The paper is expected to benefit the general audience, not only the experts in specific narrow area. But with the current write up, I am not convinced that it has given an important result or introduced an interesting technique that might be used in other problems.

__ Correctness__: There is no obvious mistakes in proofs and calculations.

__ Clarity__: The paper is clearly structured with preliminary, theory and experiments, but more details on the non-triviality of the ODE technique and the importance of the results are required to be clarified in introduction.

__ Relation to Prior Work__: This is my main concern, the authors are expected to give a detailed comparison to the previous work by addressing: why the result matters and why the technique is difficult.

__ Reproducibility__: Yes

__ Additional Feedback__:

__ Summary and Contributions__: The paper proposes the second order neural ODE (SONODE) that can describe higher order dynamics and tackle the intersecting trajectory problem of NODE. It alsoinvestigates and its relationship to augmented neural ODE (ANODE) theoretically and empirically, and extends the adjoint method to SNONODE. It shows that SONODE has unique solution to the problem that ANODE has non-unique solutions. The method was tested on synthesized and real data with the comparison to ANODE.

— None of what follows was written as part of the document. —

First-principles data

We ran r2SCAN on NiAs-type MnSb (P63/mmc) and found that its density is 6.79 g/cc, its cohesive energy is 3.12 eV atom⁻¹ and its electronic DOS g(EF) is 0.407 per eV per atom. As measured, MnSb (P63/mmc) has a density of 6.9 g/cm³. When NaNbSe2 (P6_3/mmc, #194) is calculated with r2SCAN+rVV10, the r2SCAN product of volumetric thermal expansion coefficient and isothermal bulk modulus at 300 K is 2.49 MPa/K. We ran r2SCAN+rVV10 on CsNaGe2Cl6 (Fm-3m, #225) and found that its density is 3.05 g/cc, its E_hull (compound itself excluded from the hull) is 109 meV per atom and its cohesive energy is 3.20 eV atom⁻¹. We ran r2SCAN on La2NiH6 (P3m1, #156) and found that its density is 5.00 g/cc and its cohesive energy is 3.51 eV atom⁻¹. We ran r2SCAN+U on Cs12Cr5O16F7 (R-3m, #166) (remark: the magnetic order is undecided) and found that its maximum on-site magnetic moment is 2.42 Bohr magnetons, its saturation magnetization is 0.04 T and its ferromagnetic stabilization energy relative to the lowest competing magnetic order is 0.0 meV per magnetic atom. When NaFe2F6 (P2, #3) is calculated with r2SCAN+U (remark: the magnetic order is undecided), the magnetic moment is 0.1 μB per atom. We ran r2SCAN+rVV10 on barium hexafluorophosphate (Ba(PF6)2) (P-3m1, #164) and found that its density is 3.58 g/cc, its E_hull (compound itself excluded from the hull) is 11 meV per atom and its cohesive energy is 4.50 eV atom⁻¹. When Cu2IrO3 (C2/m, #12) (compare: mixture) is calculated with PBE against the same mixture, the formation energy from competing phases (GGA-PBE) is 101 meV per atom. When Ge5B2O13 (C2, #5) is calculated with PBE, the density is 1.70 g/cc, the E_hull (compound itself excluded from the hull) is 34 meV per atom and the cohesive energy is 5.34 eV atom⁻¹. We ran r2SCAN+U+rVV10 on titanium trichloride (TiCl3) (C2/c, #15) (remark: the magnetic order is undecided) and found that its magnetic moment is 0.0 μB per atom. We ran r2SCANh on Rb4SnO4 (P-1) and found that its average volume per atom is 22 Å³/atom. Experiment gives it a volume of 22.45 Å³/atom (293 K, diffraction). When arsenic pentafluoride (AsF5) (I4, #79) is calculated with r2SCAN+rVV10, the density is 3.68 g/cc, the E_hull (compound itself excluded from the hull) is 9 meV per atom and the cohesive energy is 3.49 eV atom⁻¹. We ran PBE+U on Ac2MnPoO6 (Fm-3m) and found that its heat of formation is -2.4 eV atom⁻¹. We ran r2SCAN on RaB3O5Cl (P-42_1m, #113) and found that its heat of formation is -2.7 eV atom⁻¹. When Na5Au13 (R3m, #160) is calculated with r2SCAN, the density is 12.02 g/cc, the E_hull (compound itself excluded from the hull) is 34 meV per atom, the cohesive energy is 3.06 eV atom⁻¹ and the electronic DOS g(EF) is 0.25 per eV per atom. When lithium metavanadate (LiVO3) (C2/m, #12) is calculated with r2SCAN+rVV10, the density is 2.72 g/cc, the E_hull (compound itself excluded from the hull) is 21 meV per atom and the cohesive energy is 5.55 eV atom⁻¹. Experimentally, LiVO3 (monoclinic, C2/c) has a density of 3.0005 g/cm³. When CuCr3O6 (R3) is calculated with r2SCAN+U, the ferromagnetic stabilization energy relative to the lowest competing magnetic order is 29 meV per magnetic atom. We ran r2SCAN on Cr2O4(OH)·H2O (P1, #1) and found that its ferromagnetic stabilization energy relative to the lowest competing magnetic order is -12.8 meV per magnetic atom. We ran HSE06 on Cs2CuP (Cmcm, #63) and found that its magnetic moment is 0.0 μB per atom. When Y7Te8I5 (Cm, #8) is calculated with r2SCAN+rVV10, the density is 4.71 g/cc, the E_hull (compound itself excluded from the hull) is 56 meV per atom and the cohesive energy is 4.49 eV atom⁻¹. We ran PBE on Zr2N2Te (I4/mmm) (compare: structure) and found that its PBE-optimized volume is 17.62 Å³/atom and its formation energy (DFT-PBE) is -1.340 eV atom⁻¹. When PdRuF6 (R-3) is calculated with r2SCAN, the average volume per atom is 13 Å³/atom. When Fe2ZrSn (Fm-3m, #225) is calculated with PBE, the density is 8.80 g/cc, the cohesive energy is 5.02 eV atom⁻¹ and the electronic DOS g(EF) is 0.05 per eV per atom. When strontium aluminum fluoride (SrAlF5) (P2_12_12_1, #19) is calculated with DD-r2SCANH with spin-orbit coupling, the computed electronic band gap is 13.6 eV.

__ Strengths__: The paper provides theoretical understanding of the relationship between SONODE and ANODE. SONODE tackles the issue of intersecting trajectory to first order ODEs and gives unique solution to certain problems that ANODE cannot.

__ Weaknesses__: The proposed SONODE can be seen as a special case of ANODE of which the augmented state is constrained to be the second order derivative (acceleration). Its functional form f^(a) takes functional form df^(v)/dt if I am correct. The can you talk about if SONODE can represent the function used in Dupont2019 as the example showing ANODE's advantage?
Moreover ANODE has a larger parameter space than SONODE. Then woulde ANODE be able to achieve the same performance with adequate amount of data?
The authors have addressed these concerns in the feedback. It is agreed that SONODE is a special case of ANODE.

__ Correctness__: The claims, method and the empirical methodology are correct to the best of my knowledge.

__ Clarity__: The paper is overall well written.
It's a little confusing that the variable 'a' stands for both acceleration and augmented variable.
Can you please explain more on how Eq 8. is derived? To me it is a jump from \dot{z} = [\dot{x}, \dot{a}] to what it is in Eq 8.
Thank the authors for clarifying the derivation.

__ Relation to Prior Work__: It is clearly discussed how this work differs from previous contributions

__ Reproducibility__: Yes

__ Additional Feedback__: The supplementary compares SONODE and NODE on classification problem. Can you please do the same comparison with ANODE.